Two years since a U.S. law put the spotlight on the issue of conflict minerals from eastern Democratic Republic of Congo, which American electronics companies are making strides to clean up their supply chains and which are lagging behind-or doing nothing at all? A report published by the Enough Project assesses the efforts of the 24 largest consumer electronics companies and ranks them in order. At the top: Intel, HP, Motorola Solutions, and Apple, all of which have taken significant steps to trace and audit their supply chains, as well as support industry-wide certification efforts. At the other end of the spectrum: Canon, Nikon, Sharp, and HTC have made little progress to address conflict minerals in their supply chains, achieving less than 10 percent of the 100 possible points of Enough's criteria. Notably, Nintendo ranks at the very bottom of the list, having failed to make any known effort to trace or audit its supply chain, despite growing public awareness.
This is the second time that Enough has ranked electronics companies according to their progress to address the use of Congo's conflict minerals in their supply chains. Enough issued its first company rankings in 2010, and today's report builds on those findings, comparing each company's current effort to its previous score, when available.
Spurred by the increased attention from the conflict minerals provision of the Dodd-Frank financial reform bill and by consumer activism, the 2012 rankings show an overall trend of improvement among electronics companies to invest in a conflict-free mining sector in eastern Congo. However, other industries, including jewelry, automotive, and industrial machinery have made less progress.
"Much of the progress that has been made by electronics companies on conflict minerals can be attributed to direct consumer action," said report co-author and Enough Project Student Coordinator Alexandra Hellmuth in a press release. "We are witnessing a mass consumer movement for the creation of a clean minerals sector in Congo. Not surprisingly, college students have emerged as the leading activists on this issue. Students from more than 100 college campuses across the U.S. and U.K. are advocating for their university's purchasing and investment policies to reflect company action on conflict minerals."
As part of the rollout of today's company rankings report, Enough also released a new video featuring actor and ethical mining entrepreneur Jeffrey Wright of "Angels in America," and "Basquiat," and the James Bond franchise fame.
Wright and Enough Executive Director John C. Bradshaw also co-wrote an oped featured today on the Huffington Post's homepage to announce the release of the rankings. The report package also includes a new slideshow of photographs from Enough's researchers in the field. The rankings are designed to help provide consumers with information to make responsible and informed purchasing choices, and to give them the opportunity to demonstrate to companies why conflict-free from Congo is important.

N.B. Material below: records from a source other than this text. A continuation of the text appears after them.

t-HfO2 (100) surface, 8.9 Å thin film / HSE06@PBE / ionization energy 6.24 eV
alpha-SnSe, sheet, number of layers: 1 / LDA / ionization energy 4.69 eV; vs experimental value: SnSe (orthorhombic (GeS-type, Pnma)): ionisation energy 4.92 eV ((100) face, XPS secondary cut-off)
SnS2 (space group Fd-3m), (001) surface, 10.4 Å film / PBE+D3 / ionization energy 5.96 eV; vs experimental value: SnS2 (2H polytype, hexagonal layered, P-3m1): ionisation energy 6.44 eV (single crystal, (001) face, 300 K, XPS valence band and secondary electron cut-off)
trigonal Y2O2S (11-20) surface, 3.8 Å thin film / LDA / ionization energy 5.24 eV
CdHgSTe (space group R3m), (11-20) surface, 8.7 Å film / LDA / ionization energy 5.40 eV
Sr3CrN3 (0001) surface (space group P63/m), 5.2 Å thin film / PBEsol / ionization energy 2.32 eV
4H-SiC (10-10) surface, H-capped slab of thickness 8.0 Å / HSE06@PBE / ionization energy 5.64 eV
Ga5AsSb4 (100) surface (space group I-4m2), 6.5 Å thin film / revPBE / ionization energy 4.42 eV
3R-MoSe2 (space group R3m), sheet, 2 layers / HSE06@PBE (remark: doubtful) / ionization energy 5.21 eV
GeS, neutral S-on-Ge antisite defect in a sheet, supercell size: 32 atoms / PBEsol (remark: doubtful) / ionization energy 5.01 eV
InAl2N3, (11-20) film, approximately 10 Å thick, indexed in the unit cell of the ordered structure / r²SCAN / ionization energy 5.32 eV
GaSe, sheet / r²SCAN / ionization energy 6.13 eV
low quartz (SiO2), (0001) facet, 11.0 Å thin film / PBE0@PBE / ionization energy 10.17 eV; vs experimental value: SiO2 (amorphous): ionisation energy 9.4 eV
orthorhombic ZnSiN2 (100) surface, 13.1 Å thin film / HSE06@PBE / ionization energy 6.57 eV
SiGe (11-20) surface (space group R-3m), H-capped slab of thickness 3.9 Å / rSCAN / ionization energy 5.21 eV
Ge (001) surface, H-capped slab of thickness 8.5 Å / PBEsol / ionization energy 4.79 eV
layered perovskite KLaTiO4 (100) surface, 9.5 Å thin film / PBEsol / ionization energy 4.51 eV
zinc-blende AlN (110) surface, 15.5 Å thin film / PBEsol / ionization energy 5.73 eV; vs experimental value: AlN (P63mc): ionisation energy 9.5 eV (air-exposed epitaxial film, unchanged after sputter and anneal, synchrotron ARUPS)
wurtzite AlP (10-10) surface (space group P63mc), 6.7 Å thin film / PBE0@PBE / ionization energy 6.60 eV
CaGeN2 (110) surface (space group I-42d), 7.7 Å thin film / PBEsol+D3(BJ) / ionization energy 4.59 eV
HfSiO4 (110) surface (space group I41/amd), 9.3 Å thin film / HSE06@PBE / ionization energy 9.18 eV
BiSbSTe2 (space group R3m), sheet, 2 layers / PBEsol+D3(BJ) (remark: doubtful) / ionization energy 4.90 eV
Cs2KRbS6 (space group Cm), (010) surface, 7.6 Å film / PBEsol / ionization energy 4.38 eV
Li2ZrN2 (space group P-3m1), (10-11) surface, 10.0 Å film / HSE06@PBE / ionization energy 4.24 eV
vacancy-ordered double perovskite Rb2SnBr6 (space group Fm-3m), (111) surface, 19.1 Å film / r²SCAN / ionization energy 6.71 eV
Mg3Zn2O5 (100) surface (space group C2/m), 13.0 Å thin film / PBEsol / ionization energy 4.18 eV
WMoTe4 (space group Cm), sheet, 3 layers / PBE0@PBE (remark: doubtful) / ionization energy 5.17 eV
NaNbO3 (11-20) surface (space group R3c), 11.0 Å thin film / PBEsol / ionization energy 6.51 eV
MoSSe (space group Cm), sheet, number of layers: 1 / r²SCAN+D3(BJ) / ionization energy 5.80 eV
In2GaAlP4 (010) surface (space group Cm), 8.0 Å thin film / PBE / ionization energy 5.44 eV
YSc2AlN4 (010) surface (space group C2/m), 4.8 Å thin film / PBE / ionization energy 3.42 eV
wurtzite ZnS (10-10) surface, 9.8 Å thin film / WC / ionization energy 5.85 eV; vs experimental value: ZnS (phase not stated): ionisation energy 7.5 eV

The report comes just days before the U.S. Securities and Exchange Commission is expected to vote on the final rules on reporting requirements for U.S. companies potentially dealing in conflict minerals. "The SEC should ensure that retailers and all firms that use the minerals are covered by the rules and that there is not a long phase-in period,” said Sasha Lezhnev, report co-author and Enough Project Senior Policy Analyst. “Otherwise, the Intels and HPs will be left unfairly holding the bag for a problem that belongs to thousands of companies that have been turning a blind eye to this problem for years."